If section 1111(b)(2) applies then the "electing" class is entitled to have the entire allowed amount of the debt related to such property secured by a lien even if the value of the collateral is less than the amount of the debt. In addition, the plan must provide for the holder to receive, on account of the allowed secured claims, payments, either present or deferred, of a principal face amount equal to the amount of the debt and of a present value equal to the value of the collateral.
For example, if a creditor loaned $15 million to a debtor secured by real property worth $18 million and the value of the real property had dropped to $12 million by the date when the debtor commenced a proceeding under chapter 11, the plan could be confirmed notwithstanding the dissent of the creditor as long as the lien remains on the collateral to secure a $15 million debt, the face amount of present or extended payments to be made to the creditor under the plan is at least $15 million, and the present value of the present or deferred payments is not less than $12 million.

124 Cong. Rec. H11,104 (daily ed. Sept. 28, 1978) (statement of Rep. Edwards); 124 Cong. Rec. S17,421 (daily ed. Oct. 6, 1978) (statement of Sen. DeConcini).

Lastly, numerous commentators who have addressed this issue have reached conclusions consistent with the USA-FmHA's position here. See, e.g., 5 Collier on Bankruptcy para. 1129.03 at 1129-74 (15th ed. 1990); Pusateri, Swartz, and Shaiken, Section 1111(b) of the Bankruptcy Code: How Much Does the Debtor Have to Pay and When Should the Creditor Elect?, 58 Am. Bankr. L. J. 129, 131, 136 (1984); Klee, All You Ever Wanted to Know About Cram Down Under the New Bankruptcy Code, 53 Am. Bankr. L. J. 133, 152-161 (1979).

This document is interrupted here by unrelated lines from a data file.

With HSE06 hybrid DFT, we obtain for the ZrHfCN (100) surface (space group #119) (6.9 Å thick film) (remark: doubtful) a mean density of states in a window of roughly ±0.2 eV centred on EF of 0.230 states/eV per atom.
With HSE06 hybrid DFT, we obtain for the Hf2CBi (11-20) surface (space group #194) (8.5 Å thick film) (remark: doubtful) a mean density of states in a window of roughly ±0.2 eV centred on EF of 0.349 states/eV per atom.
With DFT (PBEsol), we obtain for InMnHf2 (space group #123) a mean density of states in a window of roughly ±0.2 eV centred on EF of 0.463 states/eV per atom and a Fermi-surface average of vF of 3.236 10⁵ m/s.
With DFT-LDA, we obtain for the TiSiGe (010) surface (space group #43) (10.8 Å thick film) a mean density of states in a window of roughly ±0.2 eV centred on EF of 0.713 states/eV per atom.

DFT (PBE) run on In2GaP2As in Imm2, neutral As interstitial, 30-atom cell (remark: doubtful) finished: net spin moment of the cell = 0.999 μB
MACE-MPA-0 (machine-learned potential) run on Cd3Se2Te in #156, neutral cadmium vacancy (V_Cd) (site 4 of 6), 36 atoms per supercell, pure elements as reference finished: defect formation energy = 2.15 eV
DFT (PBEsol) run on Ga2NAs (110) surface in #12, slab thickness = 6.8 Å finished: mean distance to the nearest neighbour = 1.919 Å, distance between the film's outermost nuclei = 6.079 Å, shortest distance between two atoms = 1.876 Å
HSE06 hybrid DFT run on Sn2PbGe5Te2Se6 in #8 finished: calculated band gap = 1.10 eV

PBEsol gives a neutral Ni-on-Sn antisite in Ni2AuSn [Fm-3m] (32-atom cell) a mean outward NN displacement Δr around the defect of -0.033 Å and a displacement d_max of the most displaced host atom of 0.081 Å. PBEsol gives v_In⁰ (4-fold site) in In2Al4N5P [P3m1] (supercell of 36 atoms) a mean outward NN displacement Δr around the defect of 0.121 Å and a displacement d_max of the most displaced host atom of 0.436 Å. PBEsol gives Ba_Sr⁰ in BaSrO2 [C2/m] (-3.6% equibiaxial strain in (11-20) ∥ cubic {110}, supercell size: 36 atoms) a mean outward NN displacement Δr around the defect of 0.086 Å and a displacement d_max of the most displaced host atom of 0.098 Å. LDA gives v_F⁰ (next to 2 Co) in Na2FeCoF6 [C2/m] (supercell of 30 atoms) (remark: doubtful: the result may have an error that comes from the set-up or the analysis) a mean outward NN displacement Δr around the defect of -0.224 Å. PBEsol gives a neutral P-on-Al antisite (site 2 of 2) in Ga2AlP3 [P3m1] (36-atom cell) a mean outward NN displacement Δr around the defect of 0.020 Å and a displacement d_max of the most displaced host atom of 0.040 Å. PBE gives v_Si⁰ (next to 3 Si and 1 Sn) in SnCSi6 [R3m] (supercell of 32 atoms) a mean outward NN displacement Δr around the defect of -0.296 Å and a displacement d_max of the most displaced host atom of 0.867 Å. PBEsol predicts that As_Sb⁰ (next to 2 Al and 2 B) in BAlSbAs [P1] (supercell of 48 atoms) has a mean outward NN displacement Δr around the defect of -0.147 Å and a displacement d_max of the most displaced host atom of 0.172 Å. PBE gives v_Mg⁰ (site 1 of 7) in Mg14SiBi [Amm2] (supercell of 32 atoms) a mean outward NN displacement Δr around the defect of -0.044 Å and a displacement d_max of the most displaced host atom of 0.074 Å.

First-principles data

In experiments on MgAl2O4 (cubic spinel, Fd-3m), the highest zone-centre phonon is 768 cm⁻¹ (single crystal, confocal Raman). At the DFT (r2SCAN) level, calcium titanate-type magnesium aluminum oxide (remark: without LO-TO splitting) shows a highest optical phonon frequency at Γ of 807 cm-1.

At the DFT (PBEsol) level, TiIrCoGe [I-4m2] (remark: without LO-TO splitting) shows a highest optical phonon frequency at Γ of 294 cm-1.

According to PET-OMat-S+D3(BJ) (machine-learned potential), Hg5S2Se2Te [R3m] (remark: without LO-TO splitting) has a highest optical phonon frequency at Γ of 255 cm-1.

According to DFT (r2SCAN), NbWCr2 [Fm-3m] (remark: without LO-TO splitting) has a highest optical phonon frequency at Γ of 287 cm-1.

According to hybrid DFT (HSE06), Ti2RhPtSi2 [P-6m2] (cell parameters taken from Ti2RhPtGa2) (remark: without LO-TO splitting) has a highest optical phonon frequency at Γ of 324 cm-1.

At the DFT (r2SCAN) level, potassium hydrogen sulfide [P2_1/m] ((001) plane strained biaxially by +2.4%, remaining dimensions unchanged) (remark: without LO-TO splitting) shows a highest optical phonon frequency at Γ of 2651 cm-1.

According to rev-vdW-DF2, ZrTaSeTe3 [P3m1] (under biaxial strain of +1% in the (0001) plane) (remark: without LO-TO splitting) has a highest optical phonon frequency at Γ of 241 cm-1.

At the DFT (PBEsol) level, Cu2In3 [P-3m1] (remark: without LO-TO splitting) shows a highest optical phonon frequency at Γ of 173 cm-1.

At the DFT (PBEsol) level, Pt3Cd [Pm-3m] (+0.8% biaxial strain in the (001) plane) (remark: without LO-TO splitting) shows a highest optical phonon frequency at Γ of 193 cm-1.

At the DFT (r2SCAN) level, SnHg3ZnS5 [R3m] (remark: without LO-TO splitting) shows a highest optical phonon frequency at Γ of 311 cm-1.

At the DFT (PBEsol) level, zinc metagermanate [R-3] (cell parameters taken from ZnSnO3) (remark: without LO-TO splitting) shows a highest optical phonon frequency at Γ of 586 cm-1.

At the r2SCAN+D3(BJ) level, Al2SeSBr2 [P-1] (on the lattice of Al2SeSCl2) (remark: without LO-TO splitting) shows a highest optical phonon frequency at Γ of 504 cm-1.

At the MACE-MPA-0 (machine-learned potential) level, V2Sn [I4/mmm] (at 6 GPa) (remark: without LO-TO splitting) shows a highest optical phonon frequency at Γ of 258 cm-1.

At the DFT (r2SCAN) level, tin carbide [P4_2/mnm] (remark: without LO-TO splitting) shows a highest optical phonon frequency at Γ of 694 cm-1.

At the PET-MAD-S 1.6+D3(BJ) (machine-learned potential) level, InGa4BP6 [P3m1] (remark: without LO-TO splitting) shows a highest optical phonon frequency at Γ of 723 cm-1.

According to PET-MAD-S 1.6 (machine-learned potential), CaLaCuGa [F-43m] (remark: without LO-TO splitting) has a highest optical phonon frequency at Γ of 173 cm-1.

Computed values

Compound, Space group, Method, Remark, E_f [eV/atom], experiment
orthorhombic Hg2K, "Imma, #74", r2SCAN+D3(BJ), doubtful: it includes the strain energy of another functional's geometry, -0.30, "formation enthalpy -18.5 kcal/mol (orthorhombic, 298 K)"
orthorhombic nickel monosilicide, "Pmmn, #59", SevenNet-0 (machine-learned potential), doubtful: it relaxed to a cell whose proportions differ from the given one's by over 8%, -0.47, NiSi (Pnma): formation enthalpy -20.6 kcal/mol (298 K)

{"formula": "monoclinic W2S3Se", "sg": "P2/m, #10", "case": "two-dimensional (2D) nanosheet, 2-layer", "xc": "DFT-LDA", "remark": "doubtful", "electron effective mass m* [m₀]": 0.65}
{"formula": "rhombohedral Li2TaNbO6", "sg": "R-3, #148", "xc": "DFT (PBEsol)", "average high-frequency dielectric constant": 6.071, "direction-averaged n(0)": 2.464, "birefringence (n_e − n_o)": 0.119}
{"formula": "tetragonal In5P3Bi2", "sg": "I-4m2, #119", "case": "Si atom occupying an In lattice site (Si_In) (site 3 of 3), with 10% silicon", "xc": "DFT (r2SCAN)", "DOS within ~0.4 eV of E_F [states/eV per atom]": 0.110}
{"formula": "BaAg2TiS4", "sg": "I222", "case": "(010) surface, 7.0 Å film", "xc": "PET-OMat-S (machine-learned potential)", "surface formation energy [J m-2]": 0.16}
{"formula": "trigonal CdHgTe2(11-20)", "sg": "P3m1, #156", "case": "film 6.9 angstroms in thickness", "xc": "DFT (r2SCAN)", "surface formation energy [J m-2]": 0.19}
{"formula": "tetragonal LiSbTe2", "sg": "P-421m, #113", "xc": "hybrid DFT (HSE06)", "calculated energy band gap [eV]": 0.00}
{"formula": "monoclinic HfTaSe4", "sg": "P2/m, #10", "xc": "vdW-DF-cx", "atomic volume [Å3/atom]": 23.2}
{"formula": "LiCd", "case": "(111)-oriented slab, t ≈ 8 Å, outermost Cd atoms replaced with Zn", "xc": "DFT (PBE)", "work function [eV]": 2.67}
## the gas-phase dissociative ionization e⁻ + PbCl3 → PbCl2⁺ + Cl + 2 e⁻
B2GP-PLYP-D3(BJ)//ωB97X-D3(BJ) results
remark: not checked against measurements
thermochemical onset at 0 K: 10.94 eV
Simulation summary

compound  space group  case  theory  volume per atom [Å^3/atom]
monoclinic HZO (HfZrO4)  Pc  (001)-plane biaxial strain: -1%  DFT-PBEsol  10.9
K4NiBi2  C2221  -  DFT-PBE  39.6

It is thus clear that the debtors' assertion that a cash payment of $75,698.39 would fully satisfy the USA-FmHA's claim in spite of the 1111(b) election is in error.

In order to comply with the Code, therefore, the debtors must provide the USA-FmHA with deferred cash payments equalling the greater of: 1) the present value of USA-FmHA's interest in the collateral ($75,698.39) or 2) the total claim ($397,261 plus interest to the date of filing). See 11 U.S.C. 1129(b)(2)(A)(i)(II) (West 1991); see also In re Whitemont Assocs. Ltd. Partnership, 125 B.R. at 358; Pusateri, Swartz and Shaiken, supra pp. 136-141. Since the debtors' plan does not comply with this provision, it is not confirmable in its present form.

Accordingly, confirmation of the debtors' Chapter 11 plan is denied.

This decision shall constitute findings of fact and conclusions of law pursuant to Bankruptcy Rule 7052 and Rule 52 of the Federal Rules of Civil Procedure.